FOR HUNTSMAN SECTION 2094:
The purpose of this course, designed for non-majors and carrying COAS
intensive writing credit, is to introduce you to a variety of
fictional genres, and to help you learn to write better about them
(and other things). We will very explicitly look at how writers
write, and why. Most of the short pieces of fiction (including work
by Kafka, Faulkner, Hemingway, Updike, Mason, and Joyce) will come
from a single collection, but we will also read a few novels. In
addition to almost daily in-class exercises, you will write two or
three longer papers which you will be asked to revise and resubmit,
because only by re-writing can you learn to write better.

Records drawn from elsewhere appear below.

Simulation summary

Calculations on AlAgF6 (R-3) (-2% uniaxial strain along [0001]) with r2SCAN meta-GGA yield a length of lattice vector a of 4.946 Å, a unit-cell parameter c of 13.26 Å, a crystal density of 4.412 g/cm^3, a mean nearest-neighbour distance of 1.840 Å, a minimum first-shell coordination distance d_min of F of 1.805 Å and a d_max from F to its first coordination shell of 1.805 Å.

With rMS-RPBEl, we obtain for AgMoNb₂Ru₄ (P4/mmm) an average volume per atom of 15.3 Å³/atom.

Calculations on Mn₂S₄Ti (Cm) (under biaxial strain of +1.6% in the (001) plane) with PBEsol+DMFT yield a computed band gap of 0.22 eV.

Calculations on Ge₂Sb₄SeTe₇ (Pm) (+2.25% [010]/[001] shear strain) with GW (G₀W₀@HSE06) (remark: doubtful) yield a computed Eg (direct) of 0.491 eV.

With HSE06 hybrid DFT, we obtain for SnMgS2 (I-42d) an E_f of -0.76 eV atom⁻¹.

Calculations on CoRh (Pnma) with r2SCAN meta-GGA yield a length of lattice vector a of 4.607 Å, a b lattice parameter of 4.203 Å, a unit-cell parameter c of 5.203 Å, a crystal density of 10.67 g/cm^3 and a mean nearest-neighbour distance of 2.570 Å.

With SG4, we obtain for Ga₃Nb₄ (P6/mmm) an average volume per atom of 16.1 Å³/atom.

Calculations on Br₅Cs₂HfI (I4mm) with LAK (remark: doubtful) yield an effective mass of electrons of 1.55 m_0.

With N12, we obtain for CoGeTi (Pnma) (remark: doubtful: it includes the strain energy of another functional's geometry) an E_f of -0.79 eV atom⁻¹.

With rSCAN, we obtain for GeO₅Sr₃ (P4̄3m) a computed Eg (direct) of 2.829 eV.

Calculations on MoTaS4 (P-6m2) (-1.5% uniaxial strain along [0001], other dimensions held) with r²SCAN+rVV10 yield a N(E) within ~0.2 eV of EF of 0.390 states/eV per atom, an E_strain of 0.926 meV/atom and a uniaxial tensile stress (negative in compression) of -0.903 GPa.

Calculations on cubic perovskite CaO₃V with r²SCAN+rVV10 yield a N(E) within ~0.2 eV of EF of 0.303 states/eV per atom, a degree of spin polarisation around EF of 71.71 % and a largest local spin magnetic moment μ_spin of 0.823 μB.

With DFT (PBEsol), we obtain for AlNaTe₂ (I4̄2d) a static εr of 9.2.

With DFT (PBEsol), we obtain for Ag₂SbSe₄Sn (P2/m) an E_f of -0.24 eV atom⁻¹.

Calculations on Pd₃Pt₃V₂ (Fmmm) with WC (remark: doubtful: it includes the strain energy of another functional's geometry) yield an E_f of -0.37 eV atom⁻¹.

With ωB97X, we obtain for Ba₃C₃N₃Rh (P6₃/m) a computed band gap of 4.78 eV.

With HSE06 hybrid DFT, we obtain for La2AgAuO4 (P-1) (+1% uniaxial strain along [010]) an effective mass of electrons of 0.59 m_0.

Calculations on CoO₂Rb (P6₃/mmc) with AM05 yield an average volume per atom of 11.8 Å³/atom.

Calculations on Ba₄Hf₃O₁₀ (I4/mmm) with DFT (PBEsol) yield a lowest zone-center optical phonon frequency (negative if imaginary) of 49.75 1/cm.

Calculations on MoPtTi₂ (P4/mmm) with HSE06 hybrid DFT (remark: doubtful) yield a Fermi-surface average of vF of 4.709 10⁵ m/s.

Calculations on cubic CaSiO3 perovskite (Pm-3m) (-1.5% biaxial strain in the (001) plane) with AM05 yield an effective mass of electrons of 0.39 m_0.

With PET-OMAD-S (machine-learned potential), we obtain for PtPdCuGa (P4mm) (remark: without LO-TO splitting) an ω_max(Γ) of 218 1/cm.

Calculations on C4H6AuF6N2P (Pa-3) (-2% uniaxial strain along [110]) with rVV10 yield an effective mass of electrons of 1.80 m_0.

Calculations on CaGeSe2 (Fd-3m) with PET-OMat-S (machine-learned potential) (remark: without LO-TO splitting) yield an ω_max(Γ) of 223 1/cm.

Calculations on In₃O₆Sb (P2₁/m) with HSEsol yield a computed Eg (direct) of 1.954 eV.

Calculations on Al₂GaS₃ (C2/m) with HSE06+D3 yield an average volume per atom of 22.5 Å³/atom.

Calculations on C₂Si₃Sn (P3m1) (+1.5% (0001) biaxial strain, out-of-plane dimension fixed) with r2SCAN meta-GGA yield a computed band gap of 0.00 eV.

With HSE06 hybrid DFT, we obtain for BiP₂Sc₃ (P6₃/mmc) (ε_[0001] = -3%, uniaxial) (remark: doubtful: the average over energy may be far from the value at the Fermi level itself, and can even change the other way) a N(E) within ~0.4 eV of EF of 0.270 states/eV per atom.

Calculations on AlAu₂GaTi₂ (P4̄m2) with DFT (PBEsol) (remark: doubtful) yield a static εr of 28.8.

With AM05+U, we obtain for SrNiO3 (Pm-3m) a N(E) within ~0.2 eV of EF of 0.488 states/eV per atom.

Calculations on MnAlB (Cmmm) with HSE06 hybrid DFT yield an E_f of 0.15 eV atom⁻¹.

Calculations on alpha-tetrathiafulvalene (C6H4S4) (P21/c) (at 0.5 GPa) with HSE06+D3(BJ) yield a computed band gap of 2.11 eV.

There will
also be a final examination, which will cover the content of the
readings as well as the processes of reading and writing.
The reading list has not yet been finalized, but the following is a
possibility:
Charters -- The Story and its Writer
Alvarez -- How the Garcia Girls Lost their Accent
Capote -- In Cold Blood
LeGuin -- The Left Hand of Darkness
Walker -- The Color Purple
FOR STERRENBURG SECTION 2095:
Our L204 will begin with a short story anthology, perhaps the
Norton Anthology of Short Fiction (in the shorter edition).

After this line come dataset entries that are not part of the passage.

| formula | space group | system | method | remark | result | experimental value |
|---|---|---|---|---|---|---|
| indium beta-alumina (InAl₁₁O₁₇) | - | +2% biaxial strain in the (10-10) plane | r2SCAN meta-GGA | - | c-axis length 23.31 angstrom; ρ_calc 3.560 g cm⁻³; average nearest-neighbor distance ⟨d_NN⟩ 1.841 angstrom; smallest first-neighbour distance of aluminum 1.744 angstrom; distance from Al to its farthest first-shell neighbor 2.084 angstrom; out-of-plane strain ε_⊥ for the (101̄0) orientation -1.138 % | unstrained InAl11O17 (beta alumina, P63/mmc): a = 5.599, c = 22.9 Å (ideal formula; beta alumina normally has excess cation) |
| In3GaTeSe3 | R3m | -0.8% uniaxial strain along [11-20] | HSE06+D3 | - | c-axis length 51.68 angstrom; ρ_calc 5.363 g cm⁻³; average nearest-neighbor distance ⟨d_NN⟩ 2.646 angstrom; smallest first-neighbour distance of selenium 2.540 angstrom; distance from Se to its farthest first-shell neighbor 2.642 angstrom; average strain perpendicular to the loading direction 0.239 % | - |
| Na₂MnSiSe₄ | P4̄ | -0.5% biaxial strain in the (100) plane | DFT (PBEsol) | - | c-axis length 8.834 angstrom; ρ_calc 3.655 g cm⁻³; average nearest-neighbor distance ⟨d_NN⟩ 2.473 angstrom; smallest first-neighbour distance of selenium 2.286 angstrom; distance from Se to its farthest first-shell neighbor 2.471 angstrom; out-of-plane strain ε_⊥ for the (100) orientation 0.445 % | - |
| gamma-GaSe | R3m | +1.5% uniaxial strain along [11-20] | HSE06+D3 | - | c-axis length 24.39 angstrom; ρ_calc 4.905 g cm⁻³; average nearest-neighbor distance ⟨d_NN⟩ 2.453 angstrom; smallest first-neighbour distance of selenium 2.456 angstrom; distance from Se to its farthest first-shell neighbor 2.468 angstrom | unstrained GaSe (hexagonal, layered): density 5.03 g/cm³; unstrained GaSe (γ (3R), R3m): a = 3.755, c = 23.91 Å |
| intermetallic Sc₄Ir₃ | R3̄m | -1% uniaxial strain along [11-20] | r2SCAN meta-GGA | - | c-axis length 22.17 angstrom; ρ_calc 9.682 g cm⁻³; average nearest-neighbor distance ⟨d_NN⟩ 2.739 angstrom; smallest first-neighbour distance of iridium 2.724 angstrom; distance from Ir to its farthest first-shell neighbor 2.811 angstrom; average strain perpendicular to the loading direction 0.362 % | - |
| Ba₃Nb₂SnO₉ (barium niobium tin oxide) | P3̄m1 | -1% biaxial strain in the (10-10) plane | r2SCAN meta-GGA | - | c-axis length 7.052 angstrom; ρ_calc 6.907 g cm⁻³; average nearest-neighbor distance ⟨d_NN⟩ 2.208 angstrom; smallest first-neighbour distance of tin 2.058 angstrom; distance from Sn to its farthest first-shell neighbor 2.073 angstrom; out-of-plane strain ε_⊥ for the (101̄0) orientation 0.805 % | - |
| CaAg₂Si₂ (calcium silver silicide) | I4/mmm | +1.2% biaxial strain in the (100) plane | r2SCAN meta-GGA | - | c-axis length 10.67 angstrom; ρ_calc 5.358 g cm⁻³; average nearest-neighbor distance ⟨d_NN⟩ 2.604 angstrom; smallest first-neighbour distance of silver 2.607 angstrom; distance from Ag to its farthest first-shell neighbor 2.627 angstrom; out-of-plane strain ε_⊥ for the (100) orientation -0.840 % | - |
| W2Pb2S5Se3 | P3m1 | at 2 GPa | r²SCAN+rVV10 | doubtful: two programs disagree under rev-vdW-DF2 | c-axis length 23.49 angstrom | - |
| intermetallic Cr₈Co | I4/mmm | +2.4% uniaxial strain along [100] | DFT (PBEsol) | - | c-axis length 2.803 angstrom; ρ_calc 7.808 g cm⁻³; average nearest-neighbor distance ⟨d_NN⟩ 2.425 angstrom; smallest first-neighbour distance of chromium 2.405 angstrom; distance from Cr to its farthest first-shell neighbor 2.463 angstrom; average strain perpendicular to the loading direction -0.664 % | - |
| thiourea (CH₄N₂S) | Pnma | +1.2% uniaxial strain along [001] | HSE06+D3 | doubtful: the cell may not be fully relaxed | c-axis length 5.548 angstrom; average strain perpendicular to the loading direction -0.103 % | CH4N2S (Pnma): a = 7.657, b = 8.588, c = 5.485 Å (diffraction, on the paper's own axes) |
| intermetallic MgAu₅Hg₂ | I4/mmm | - | DFT (PBEsol) | doubtful | c-axis length 16.49 angstrom | - |
| ScTe (scandium telluride) | P6₃/mmc | +0.75% biaxial strain in the (10-10) plane | r2SCAN meta-GGA | - | c-axis length 13.85 angstrom; ρ_calc 5.599 g cm⁻³; average nearest-neighbor distance ⟨d_NN⟩ 2.922 angstrom; smallest first-neighbour distance of tellurium 2.902 angstrom; distance from Te to its farthest first-shell neighbor 2.993 angstrom; out-of-plane strain ε_⊥ for the (101̄0) orientation -0.750 % | unstrained ScTe (P63/mmc): a = 4.097, c = 13.602 Å (293 K, diffraction); unstrained ScTe (hexagonal, P63/mmc): density 5.65 g/cm³ (298 K) |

We'll study examples of short stories and fictions, concentrating on
the tool kit of techniques and categories we use for reading and
responding to fiction. We'll then read some longer works of fiction.
These books will share common themes of eating, food, growth,
sustaining, and nurturing. Technically speaking, we'll encounter a
wide range of fictional modes in this "food and eating" unit of the
course. Our readings and discussion ask how food, eating, growth,
nurturing, and communicating have been deployed as realism, fantasy,
and "magical realism." Texts in this unit include the realism of Annie
Proulx's The Shipping News; the magical and fantastic narrative
of Lewis Carroll's Alice's Adventures in Wonderland; and
Through the Looking Glass; and the magical realism of Laura
Esquivel's Like Water for Chocolate. We'll feast imaginatively
on these different fictional modes.
This L204 is an intensive writing course. Students write a series of
four short (5-6 page) papers, plus a retrospective commentary and
statement of interest about those essays. We'll also write a series
of short (paragraph to page length) informal response papers. There
will also be at least two formal quizzes on the materials read for the
course. Class sessions will be conducted mostly as discussion.

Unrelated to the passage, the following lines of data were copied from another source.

Compound  Symmetry  Case  Method  Remark  Result
Si(100)-(2×1):H with one H on each dimer atom  -  etch step (*Si)2(*SiH)SiF + HF(g) + HF(g) → (*Si)2SiF2 + *SiH2 + HF(g) (HF breaking the Si-Si dimer bond, with a second HF as the proton's relay), 1.18 nm² cell  rev-vdW-DF2//r2SCAN+rVV10  not checked against measurements; other bonds change too; the product probably lies well above its usual form  net reaction energy including product desorption, relative to the separated reactants 0.38 eV
gas-phase dissociation BH2(NEtMe) → BH2 + NEtMe  -  -  PBE0-D3(BJ)//ωB97X-D3(BJ)  not checked against measurements  bond dissociation energy (BDE) at 0 K 5.47 eV
perovskite-phase SrTiO3 with 2 aluminum substituted for titanium and 1 oxygen vacancy for every 8 formula units  -  lowest arrangement found, stress-free, space group Amm2  r2SCAN+rVV10  not checked against measurements; its symmetry isn't settled  oxygen character of the valence-band-edge states 0.99; normalized projection of the CBM onto Ti atoms 0.95
B4C  Cm  interstitial Ta  G₀W₀@r2SCAN + r2SCAN relaxation energies  a lower state may be missing; spin-orbit coupling matters here, and is left out; less sure for a partly filled d or f shell; a charge may not be stable; the host's gap may be too narrow; not converged with the cell's size; not checked against measurements  E(+/0) - E_VBM 2.40 eV; E(0/-) - E_VBM 2.48 eV
bimolecular gas-phase exchange TiI4 + TiCl4 → TiClI3 + TiCl3I  -  -  PBE0-D3(BJ)//ωB97X-D3(BJ)  not checked against measurements  298 K reaction enthalpy 0.9 kJ/mol
densified amorphous SiO2  -  one Xe atom  transition-state theory on PBE0-D3(BJ) on r2SCAN+rVV10 geometries  not checked against measurements; the glass is a bond-switching model; uncertain by an order of magnitude or more; a real film may be far more permeable  dilute-gas permeability at 25 °C (log10 of the value in mol/(m s Pa), median of 5 cells) -89.8; dilute-gas permeability at 200 °C (log10 of the value in mol/(m s Pa), median of 5 cells) -62.0; dilute-gas permeability at 400 °C (log10 of the value in mol/(m s Pa), median of 5 cells) -47.9; dilute-gas permeability at 900 °C (log10 of the value in mol/(m s Pa), median of 5 cells) -33.7
gaseous SnCl4(PMe3)  -  name: tetrachloro(trimethylphosphine)tin  binary-encounter-Bethe (BEB) theory on Hartree-Fock orbitals with an ωB97M-V threshold  not checked against measurements  Maxwellian electron-impact ionization rate coefficient at Te = 2 eV 4.7e-16 m³/s; Maxwellian electron-impact ionization rate coefficient at Te = 3 eV 4.5e-15 m³/s; Maxwellian electron-impact ionization rate coefficient at Te = 5 eV 3.3e-14 m³/s; Maxwellian electron-impact ionization rate coefficient at Te = 10 eV 1.8e-13 m³/s
CN on Ru(0001) in the presence of 3.9 nm⁻² of preadsorbed CN  -  1.02 nm² cell  rev-vdW-DF2  -  net Bader charge of the adsorbate -0.57 e; ΔΦ_ads 0.34 eV; ω_max of the adsorbate (harmonic) 1852 cm-1
gas-phase reaction [AlHMe2]2 → 2 AlHMe2  -  -  ωB97M-V//PBE0-D3(BJ)  not checked against measurements  ΔH_298K of dissociation 139.5 kJ/mol; G(products) − G(reactants) at 298 K and 1 bar 83 kJ/mol; G(products) − G(reactants) at 500 K and 1 bar 45 kJ/mol; G(products) − G(reactants) at 700 K and 1 bar 7 kJ/mol
AlN (wurtzite), In content 8.33% of cation sites  -  (0001) film at 0% biaxial strain, one quasi-random Al44In4N48 cell  r2SCAN+rVV10  not checked against measurements  longitudinal sound velocity v33^D 10.31 km/s
CCHCHC(ads) on Ir(111)  -  -  r2SCAN+rVV10//rev-vdW-DF2  the same calculation in rev-vdW-DF2 missed its lab check  energy of formation from CH4(g) and H2(g) 4.08 eV
RuTi  Pm-3m  antiphase boundary on (112), with a shift of 1/2[11-1]  LDA on r2SCAN geometries  the same calculation in r2SCAN missed its lab check  fault energy per unit area 1393 mJ/m²
reaction CoH(tmeda)Cl* → Co(tmeda)Cl* + H* on Al/Co-terminated CoAl(110)  -  tmeda: tetramethylethylenediamine  harmonic transition-state theory on rev-vdW-DF2  this method missed its lab check on barriers  log10 of the site-normalized backward rate constant in s⁻¹ at unit coverages, 300 °C 10.4
gaseous FeO(OH)  -  name: hydroxooxoiron  binary-encounter-Bethe (BEB) theory on Hartree-Fock orbitals with an ωB97M-V threshold  not checked against measurements; its ionization threshold is unsure; Hartree-Fock's electronic state may differ from DFT's; a ground state's spin is unsure  maximum total ionisation cross section by electron impact 6.11 Å²; energy of the electron-impact ionisation cross-section maximum 104 eV
gas-phase reaction SnMe3(OPh) → SnMe3 + OPh  -  -  ωB97M(2)//PBE0-D3(BJ)  not checked against measurements  bond dissociation enthalpy at 298 K 296.8 kJ/mol
ligand-exchange intermediate for InCl3(g) + AlH(CH3)2(g) → InHCl2(g) + Al(CH3)2Cl(g)  -  singlet, with both the old and the new bonds  ωB97X-D3(BJ)  -  In-Cl bond length (bond that breaks during the reaction) 2.51 Å; Mayer bond order (MBO) of the In–Cl bond cleaved during the reaction 0.47; Al-H bond length (bond that breaks during the reaction) 1.83 Å; Mayer bond order (MBO) of the Al–H bond cleaved during the reaction 0.40; r_In–H (bond formed during the reaction) 1.81 Å; Mayer bond index of the In-H bond that the reaction creates 0.52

Regular attendance is expected and required.
FOR BOSE SECTION 2096:
This course will serve as an introduction to post-colonial fiction.
We will read poems, short stories, and several novels in English from
Asia, Africa, Latin America, and the Middle East. We will consider
the basic elements of narrative at work in these texts such as
character development, plot, structure, and setting. We will also
discuss these fictional works in relation to their historical context,
paying particular attention to how they express their relationship to
European countries and North America, and how they imagine relations
of power domestically. A tentative list of texts includes: poetry by
Ana Sisnett, Rachel Jennings, Ernesto Cardenal, and Antonio Jacinto,
short stories by Julio Cortazar, Ghassan Kanafani, Bessie Head. Novels
will include Salman Rushdie's Shame, Jessica Hagedorn's
Dogeaters, and Etel Adnan's Sitt Rose Marie. Course
requirements will likely consist of two 5-page papers, weekly response
papers (1-page in length), and a final exam.